From selling drugs at 13 years old and attending juvenile prison at 15, to moving to Whistler at 16 and becoming one of the most influential snowboarders of the early 2000s by 19, Andrew Geeves has experienced a lot. And, as a result, he has a lot of wisdom to share. He is also a person who continues to work on himself. Geeves has struggled with mental health and addiction his whole life, and some of it was a direct result of snowboarding and snowboard culture. Right now, Geeves lives in Ottawa, keeps his head down, and boards a lot. Even when asking him to do this, he shared how he didn't really want to, and how it took a perspective shift to make it happen. "I kinda just wanna be forgotten about," he says. "But then I started thinking, if I can have the opportunity to help some up-and-comers with things that I did wrong, that could prolong their longevity within the industry, then I should. I might as well do something positive." The following two lessons are from Geeves. They are what he learned from snowboarding.
By William Fraser
1. Don't Burn Bridges
Fuck, off the top of my head, I've got one that I've done so many fuckin' times, and I've always had a reason to do it, but I also cringe every single time I think about it. It's the lesson of not burning your bridges. That, by far, is the most important thing I've learned from snowboarding. You can't take back what you say. And for me, that was really hard at times. I'm one to stick to my guns, and I've put numerous people on blast because of that, especially after a few drinks. I would just let loose. I'm a nice guy and everything, but at times, I just couldn't hack it. There were instances where I felt so crossed by people, especially when people say that they have your back, and don't come through. That always got me. That shit would just set me off. You got to just fuckin' roll with the punches, though. No one wants some rowdy kid who is talking shit. You can't do what I did in my career. Snowboarding is a small fuckin’ world, and that goes for any industry. It's all small, and word gets around, believe me, learn from me, you wanna keep that professionalism. Especially now, you're easy to replace. There is always some kid or person out there ready to take your spot. It doesn't matter how good you are, because that's only half of it. The other half is how you carry yourself. You've gotta play the game, no matter what it is. If you wanna succeed, you've gotta dance! It will get you so much further than being a dick.
2. Be Yourself
The next one is, stand your ground and speak your mind. Snowboarding, to me, is about being an individual. It’s not so much of a sport as it is an art. So, as much as you should be professional, without a doubt, know when you’re losing yourself. When that brand, or whatever, is pushing you too far into someone you’re not, be aware of that. In some way, I feel like that’s kinda what happened with me and DC. I’m amazed at how far I even made it. Like, you gotta take shit when you’re with a brand that doesn’t align with you.
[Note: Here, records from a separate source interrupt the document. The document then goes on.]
Q: What does mBEEF give for neutral Snᵢ in MgYSn₂ (space group I4/mmm, No. 139) (36-atom cell)?
A: The D(E) averaged from about 0.4 eV below to about 0.4 eV above E_F is 0.451 states/eV per atom.

Q: What does HSE06 give for neutral V_C (site 1 of 2) in Zr₈In₂C₃N₃ (space group P-3m1, No. 164) (48-atom cell)?
A: The D(E) averaged from about 0.4 eV below to about 0.4 eV above E_F is 0.265 states/eV per atom.

Task: estimate the BEEF-vdW result for Ta₅Mo₄ (space group P-3m1, No. 164).
Answer: D(E) averaged from about 0.4 eV below to about 0.4 eV above E_F 0.821 states/eV per atom

Q: What does LDA give for Sn_Al (site 1 of 3) in GaAl₃N₂As₂ (space group Pm, No. 6) (1 in 12)?
A: The D(E) averaged from about 0.4 eV below to about 0.4 eV above E_F is 0.109 states/eV per atom.

Task: estimate the PBEsol result for neutral V_Au in CaAuCuGe₂ (space group I-4m2, No. 119) (25-atom cell).
Answer: D(E) averaged from about 0.4 eV below to about 0.4 eV above E_F 0.385 states/eV per atom

Q: What does mBEEF give for a neutral Se vacancy (site 8 of 8) in Ta3WSe8 (space group Cm) (36-atom cell)?
A: The D(E) averaged from about 0.4 eV below to about 0.4 eV above E_F is 0.338 states/eV per atom.

Q: What does r2SCAN give for Ca₂Ni₂Zn (space group Immm, No. 71)?
A: The D(E) averaged from about 0.4 eV below to about 0.4 eV above E_F is 0.519 states/eV per atom.

Task: estimate the r2SCAN result for ZrTi3Nb3 (space group P21/m).
Answer: D(E) averaged from about 0.4 eV below to about 0.4 eV above E_F 1.360 states/eV per atom

Task: estimate the AM05 result for Pb substituting for In (site 3 of 5) in In5N3P2 (space group Cm) (1 in 15).
Answer: D(E) averaged from about 0.4 eV below to about 0.4 eV above E_F 0.118 states/eV per atom

Task: estimate the rVV10 result for Pb substituting for Ti in 1T-TiSe2 (space group P-3m1) (1 in 9).
Answer: D(E) averaged from about 0.4 eV below to about 0.4 eV above E_F 0.407 states/eV per atom

Q: What does HSE06 give for neutral V_O in Ca₃InO (space group Pm-3m, No. 221) (35-atom cell)?
A: The D(E) averaged from about 0.4 eV below to about 0.4 eV above E_F is 0.496 states/eV per atom.

Task: estimate the r2SCAN result for neutral V_Rh in MgRh₄In₃ (space group I4/mmm, No. 139) (32-atom cell).
Answer: D(E) averaged from about 0.4 eV below to about 0.4 eV above E_F 0.293 states/eV per atom

Task: estimate the HSE12s result for Co substituting for Ru in CaRu2Ga3 (space group Cmcm) (1 in 8).
Answer: D(E) averaged from about 0.4 eV below to about 0.4 eV above E_F 0.406 states/eV per atom

Task: estimate the v2-sregTM result for Mg₃Pd₂AuGa₃ (space group P-62m, No. 189) (remark: doubtful).
Answer: D(E) averaged from about 0.4 eV below to about 0.4 eV above E_F 0.318 states/eV per atom

Q: What does r2SCAN give for Cu₂AgIn₂Sn (space group P-4m2, No. 115)?
A: The D(E) averaged from about 0.4 eV below to about 0.4 eV above E_F is 0.330 states/eV per atom.

Q: What does HSE06 give for FeGa₅ (space group I4/mcm, No. 140)?
A: The D(E) averaged from about 0.4 eV below to about 0.4 eV above E_F is 0.315 states/eV per atom, the spin polarization P close to the Fermi level is -35.86 % and the maximum site-projected spin moment is 2.705 μB.

Q: What does LDA give for Y₂Ni₂Al₃Ga (space group Cm, No. 8)?
A: The D(E) averaged from about 0.4 eV below to about 0.4 eV above E_F is 0.458 states/eV per atom.

Task: estimate the HSE06 result for PdAuSn4 (space group P4/mmm).
Answer: D(E) averaged from about 0.4 eV below to about 0.4 eV above E_F 0.364 states/eV per atom

Task: estimate the HSEsol result for neutral Cu_Si in TiCuGeSi (space group P4/nmm, No. 129) (32-atom cell).
Answer: D(E) averaged from about 0.4 eV below to about 0.4 eV above E_F 0.378 states/eV per atom

Task: estimate the LDA result for Ir substituting for Al in B20 PtAl (space group P213) (1 in 32).
Answer: D(E) averaged from about 0.4 eV below to about 0.4 eV above E_F 0.274 states/eV per atom

Task: estimate the PBEsol result for neutral Zrᵢ in Ba₃ZrTa₂O₉ (space group P4/mmm, No. 123) (30-atom cell).
Answer: D(E) averaged from about 0.4 eV below to about 0.4 eV above E_F 0.258 states/eV per atom

Task: estimate the r2SCAN result for Pt_Cu (site 1 of 2) in MnAu₃Cu₄ (space group Pmma, No. 51) (1 in 16).
Answer: D(E) averaged from about 0.4 eV below to about 0.4 eV above E_F 0.329 states/eV per atom, spin polarization P close to the Fermi level -13.26 %, net magnetic moment of the simulation cell (spin only) 17.28 μB and maximum site-projected spin moment 4.205 μB

Q: What does HSE12s give for Hg_Ag in AgCu₂SbSe₄ (space group I-42m, No. 121) (1 in 4)?
A: The D(E) averaged from about 0.4 eV below to about 0.4 eV above E_F is 0.176 states/eV per atom.

Q: What does r2SCAN give for a neutral Ti vacancy in MgZr3Ti2 (space group P4/mmm) (24-atom cell)?
A: The D(E) averaged from about 0.4 eV below to about 0.4 eV above E_F is 1.014 states/eV per atom.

DFT results

MgZnSe2 (10-10) surface in P6_3mc, thickness t = 3.6 Å by GGA-PBE → surface energy 0.28 J/m²
Al4N3P in Amm2, neutral N vacancy (site 1 of 2), 32-atom supercell by LDA → density of states within about 0.4 eV of the Fermi level 0.126 states/eV per atom
Al7Mo in Pm-3 by r²SCAN → density of states within about 0.4 eV of the Fermi level 0.289 states/eV per atom
YAuSn, (10-10) film, about 8 Å thick by GGA-PBE → lattice constant a 4.705 Å, lattice constant b 7.465 Å, mean distance to the nearest neighbour 2.879 Å, height between the outermost atoms 7.048 Å
HfPtSi (010) surface in Pnma, thickness t = 7.7 Å by PET-OMat-S (machine-learned potential) → surface energy 2.13 J/m²
Heusler LiPd2Ge in Fm-3m, Au substituting for Pd, 1 in 16 by r2SCAN+rVV10 (remark: doubtful: it includes the strain energy of another functional's geometry) → substitution energy 0.76 eV
B2AsSb (11-20) surface in R3m, thickness t = 3.5 Å by LDA → electron affinity 4.36 eV
ScInGa2O6 in R3 by GGA-PBEsol → volume 10.8 Å³ per atom
Na2CoGaO4 in C2/m by GGA-PBEsol → calculated smallest direct gap 1.097 eV
ε-cobalt monosilicide (001) surface, thickness t = 8.8 Å by GGA-PBEsol → mean distance to the nearest neighbour 2.294 Å, distance between the film's outermost nuclei 7.308 Å, shortest distance between two atoms 2.270 Å
manganese aluminum germanide, (100)-oriented film, around 10 angstroms thick, outermost manganese swapped out for iron by vdW-DF2 → density of states within about 0.2 eV of the Fermi level 0.516 states/eV per atom, spin polarisation near the Fermi level -16.12 %, largest spin moment on one atom 2.404 μB
rock-salt zirconium(IV) carbide (001) surface, thickness t = 18.7 Å by rVV10 → work function 4.25 eV [experiment: ZrC (Fm-3m): work function 3.8 eV]
InGaO3 in R32 by GGA-PBE → lattice constant a 5.345 Å, lattice constant c 14.12 Å
cubic silicon diphosphide, neutral Si vacancy, 24-atom supercell, P-rich conditions by vdW-DF-cx (remark: doubtful: it includes the strain energy of another functional's geometry) → formation energy 2.53 eV
Zn3CdSe4 in P-43m by r²SCAN (remark: doubtful: it includes the strain energy of another functional's geometry) → formation energy -0.80 eV per atom
PbCdTe2 in R-3m, Al replacing Cd, 14.3% Al substitution by r2SCAN+SOC → density of states within about 0.4 eV of the Fermi level 0.158 states/eV per atom
Sn3CuO4 in P4mm by rVV10 → lattice constant a 3.888 Å, lattice constant c 9.114 Å
In4PN3 in P-43m by PET-OMAD-S (machine-learned potential) → formation energy 0.06 eV per atom
Pb3SnO4 in Pmm2, 2D form, 1-layer slab by HSE06@PBE (remark: doubtful) → electron affinity 2.29 eV
hexagonal lanthanum sesquioxide (0001) surface in P-3m1, thickness t = 6.0 Å by GGA-PBEsol → ionization potential 5.62 eV
niobium(III) nitride in P-3m1, Cl replacing N, 1 out of 18 by r²SCAN → density of states within about 0.4 eV of the Fermi level 0.335 states/eV per atom
La3ScGe4Si4 in C222 by GGA-PBE → formation energy -0.56 eV per atom
MgZnO2 in R-3m, (10-10) surface, 5.3 Å film by GGA-PBE → calculated band gap 1.08 eV [experiment: MgZnO2 (alloy, P63mc): band gap 4.5 eV (film)]
Ta4HfNbC6 in Cmmm by PET-OMat-S (machine-learned potential) → bulk modulus 293 GPa
Hf2CN (10-10) surface in P-3m1, thickness t = 10.9 Å by LDA → calculated band gap 0.00 eV
Hf3ZrS6Se2 in Cm by HSE06@PBE → calculated widest gap near the Fermi level 1.277 eV, calculated gap between filled and empty levels 1.277 eV
strontium dihydride (311) surface in Fm-3m, thickness t = 10.6 Å by LDA → ionization potential 4.06 eV
Ti3AlC in Pm-3m, neutral C vacancy, 40-atom supercell by r²SCAN → density of states within about 0.4 eV of the Fermi level 0.700 states/eV per atom
GeSiO4 (001) surface in P-42_1m, thickness t = 5.6 Å by PET-OMat-S (machine-learned potential) → surface energy 0.75 J/m²
Ni2In3 (0001) surface in P-3m1, thickness t = 5.4 Å by GGA-PBEsol (remark: doubtful: it includes the strain energy of another functional's geometry) → surface energy 1.28 J/m²
Y2AsBr3 in P4/mmm, Se substituting for As, 1 in 4 by GGA-PBEsol → lattice constant a 5.668 Å, lattice constant c 5.520 Å, mean distance from the doped site to its 4 nearest neighbours 2.899 Å, change in volume per atom -0.080 %
beta-divanadium nitride, neutral N vacancy (site 1 of 2), 27-atom supercell by GGA-PBEsol → mean outward shift of the defect site's first shell of neighbours 0.002 Å, largest shift of a host atom 0.038 Å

At the ωB97M-V//ωB97X-D3(BJ) level, the gas-phase dissociation SiMe(OMe)⁺ → Si(OMe) + CH3⁺ (remark: not checked against measurements) shows a ΔE of dissociation at 0 K of 5.03 eV.
At the B2GP-PLYP-D3(BJ)//ωB97X-D3(BJ) level, dissociative electron attachment to gas-phase GaBr₂I yielding GaBrI⁻ + Br (remark: not checked against measurements) shows a 0 K thermochemical limit for the reaction of 0.36 eV.
At the PBEsol on HSE06 geometries level, Au on Si's site in α-quartz SiO2 [P3221] (charge +1, spin 1, about C1 symmetry, nucleus: Si with 4 O at 1.60 to 1.67 Å, 3.2 Å from the atom with the most spin, mean of 2 alike) (remark: the isotropic part lacks core polarization) shows a ²⁹Si Fermi contact term of 4.99 MHz and a ²⁹Si anisotropic HFCC A_aniso (A∥ = A_iso + 2A_aniso) of -0.23 MHz.
At the transition-state theory on rev-vdW-DF2//r²SCAN+rVV10 level, the reaction N-H* + Ru(EtCp)2 → N-Ru(EtCp)* + EtCpH (Ru(EtCp)2 = bis(ethylcyclopentadienyl)ruthenium) on amorphous Si₂N₂O (1.7 NH₂/nm², 3.4 OH/nm², 3.4 NH/nm²) (1.18 nm² cell, gas at 10 Pa) (remark: this method missed its lab check on sticking probabilities; its edge-sharing tetrahedra may be unusually reactive; one patch of a glass that a learned potential made; the slab has a lower form; with estimated vibrations) shows an Arrhenius activation energy of the surface reaction starting from the adsorbed state at 250 °C of 2.01 eV, a lg(k/s⁻¹) for the reaction starting from the adsorbed state, 250 °C of -7.3, a log10(k_rev/s⁻¹) at 250 °C of 8.5 and a log10 of the reactive sticking coefficient at 250 °C of -19.1.
According to rev-vdW-DF2, CH₄/Al₃Ti(110) (Al-terminated) (remark: this method missed its lab check on binding energies) has an adsorption free energy in the harmonic approximation at 200 °C and 10 Pa of 0.68 eV, an adsorption free energy in the harmonic approximation at 300 °C and 10 Pa of 0.83 eV and an adsorption free energy in the harmonic approximation at 400 °C and 10 Pa of 0.98 eV.
At the r²SCAN on r²SCAN+rVV10 geometries level, a C atom (bonded to 3 H and C; one of 2 alike) of intact adsorbed acetylacetone (enol) on OH-terminated m-ZrO₂(-111) (4.5 bridging OH nm⁻²) (coverage 0.75 per nm²) (remark: at best metastable, as a reacted form is lower; a bond of the surface opens) shows an initial-state Bader charge of C (no core hole) of 0.01 e, a Bader charge on C in the core-hole state, including the charge of the hole of -1.08 e, a gain in QTAIM electron population of the adsorbate due to the core hole (exaggerates the charge transfer) of 0.17 and a full span of initial-state C 1s XPS shifts within the set of like atoms (highest − lowest) of 0.29 eV.
At the HSE06-D3(BJ)//r²SCAN+rVV10 with a ωB97M-V cluster correction level, the etch step (*Ge)(*GeH)(*Si)Si(OH) + H2O(g) → (*Ge)(*Si)Si(OH)2 + *GeH2 (H2O breaking the Si-Ge dimer bond) on Si0.5Ge0.5(100), with OH on each dimer's Si and H on its Ge, on alternate sides of the row (at the Si that starts bonded to O at 1.66, Si at 2.36, Ge at 2.40 and Ge at 2.46 Å, whose 2.46 Å bond breaks, 1.22 nm² cell) (remark: not checked against measurements; one random arrangement of the alloy) shows a reactant adsorption energy (negative if bound) of -0.62 eV and an energy change on forming the product from the separated reactants of -1.08 eV.
According to HSE06 on r²SCAN geometries, a Ga atom (bonded to 4 O; 3.81 Å from the defect) at interstitial H (charge -1; as a hydroxyl; nearest metals Ga at 2.6 Å, Ga at 2.6 Å, In at 2.8 Å, Ga at 3.1 Å and Ga at 3.1 Å) in amorphous ternary oxide containing indium and gallium in a mole ratio of 1 to 5 (remark: such values missed their lab check; a learned potential made the glass; metals trap two of the electrons, and in HSE06 such forms are almost never as stable as charge +1) has a ⁷¹Ga quadrupole coupling constant (C_Q) of -20.7 MHz.
At the RPBE on rescaled r²SCAN geometries level, the C-H pair (interstitial C and interstitial H) in Ir [Fm-3m] (108-site supercell, 4.08 Å apart, sharing 1 host neighbour, C beside 6 Ir, H beside 6 Ir) (remark: not checked against measurements) shows a binding energy of the complex (positive if association is favoured) of -0.108 eV.
At the HSE06 level, the O-site N dopant in amorphous InGaZnO (In/Ga/Zn = 2/1/2) (Fermi level at the conduction band minimum, against ½N2 and ½O2) (remark: a learned potential made the glass; not checked against measurements, and a related check on crystals missed; a single hole may be bound too weakly) shows a SD of E_form over sites (charge state 0) of 0.14 eV.
According to rev-vdW-DF2, CCHCHCHC(C)CHC(ads) → CCHC(C)CHCHCC(ads) + H(ads) on the Ru(0001) surface (remark: not checked against measurements) has a ΔE_rxn (species adsorbed separately) of 0.24 eV.
At the rev-vdW-DF2 level, SiCl₃OCH(CH₂N(CH₃)₂)(CH₃)_ad → dmap_ad + SiCl₃_ad at the (111) surface of NiSi₂ (Si-terminated) (dmap: 1-dimethylamino-2-propoxide) (remark: this method missed its lab check; a lower path, on which other bonds change too, may exist; only an estimate, as no saddle converged) shows an E_TS − E_IS, with the adsorbed reactant as initial state of 1.46 eV and a transition-state level on the energy profile, with the gas-phase reactant as zero of 0.31 eV.
At the transition-state theory on r²SCAN+rVV10 (no better than guessing on published processes) level, the initial uptake of isopropoxodimethylaluminium after the inhibitor acetic acid (100 Pa; a layer with a one-molecule gap in each cell wherever it stays) on bare Ru(0001) versus amorphous Al2O3 with 7.2 OH per nm² (precursor at 10 Pa) (remark: this method missed its lab check on sticking probabilities; first steps on ideal surfaces, not a film's selectivity; one patch of a glass that a learned potential made; the slab has a lower form; this approach missed its lab check on selectivity; uptake on Al2O3 may be too low; uptake on Ru(0001) may be too low) shows an orders of magnitude by which uptake on Ru(0001) is faster than on Al₂O₃ at 250 °C of 6.7.
According to HSE06-D3(BJ)//r²SCAN+rVV10, the etch step (*N)2SiF2 + H2O(g) → (*N)SiF2(OH) + *NH (H2O breaking the Si-N back bond; once the site has reacted with 1 HF) on amorphous Si3N4 with 4.3 NH2 and 4.3 NH per nm² (at the Si that starts bonded to F at 1.59, F at 1.61, N at 1.73 and N at 1.75 Å, whose 1.73 Å bond breaks, 1.16 nm² cell) (remark: r2SCAN+rVV10 missed its lab check on barriers; its edge-sharing tetrahedra may be unusually reactive; one patch of a glass that a learned potential made; one site of one small amorphous model; the surface is metastable, as it has a lower form) has a ΔE‡ relative to the adsorbed reactants of 1.71 eV, an energy of the transition state with respect to the infinitely separated reactants of 1.22 eV and a reverse barrier height of 0.52 eV.
According to ωB97M(2)//PBE0-D3(BJ), the gas-phase reaction AlCl2(NMe2) → AlCl2 + NMe2 (remark: not checked against measurements) has a bond dissociation energy at 298 K (as an enthalpy) of 394.9 kJ mol⁻¹.
According to LAK on r²SCAN geometries, an O atom (bonded to 3 Zn; 2.93 Å from the defect) at an O vacancy (charge 0; the missing O was bonded to 4 Zn; nearest metals Zn at 1.6 Å, Zn at 1.7 Å, Zn at 1.8 Å, Zn at 1.9 Å and Zn at 2.7 Å) in amorphous In-Ga-Zn oxide (In:Ga:Zn = 1:3:6) (remark: such values missed their lab check; a learned potential made the glass; the sign means little, as η is near 1) has a nuclear quadrupole coupling constant C_Q of ¹⁷O of 3.98 MHz.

Honestly, to make snowboarding a career, and a job, is a fucking scary thing. You’re taking your biggest passions and, if you got a big-name sponsor, you’re letting them control you. With DC, they hired me not because I was a good snowboarder, but because I was a character, but eventually they didn’t like the character. They wanted to change it. I found that hard. I’m the person who is me no matter what, maybe even to a fault. So, in 2008 with that big economic crash, I was out, which was hard. My parents don’t have money. I don’t have that credit card. I didn’t have a safety net. All my eggs were in the DC basket, which sucked, but I was also tired of it all. I just wanted to be me without all the bullshit. So, in snowboarding, be smart about your sponsors. And, in life, be smart about who you support. Don’t get sponsors, or even jobs, with people who don’t support who you are. It can really mess you up. I’m not saying don’t be respectful about all that stuff. That’s not it. Be a good person, but don’t get tied down in someone else’s vision.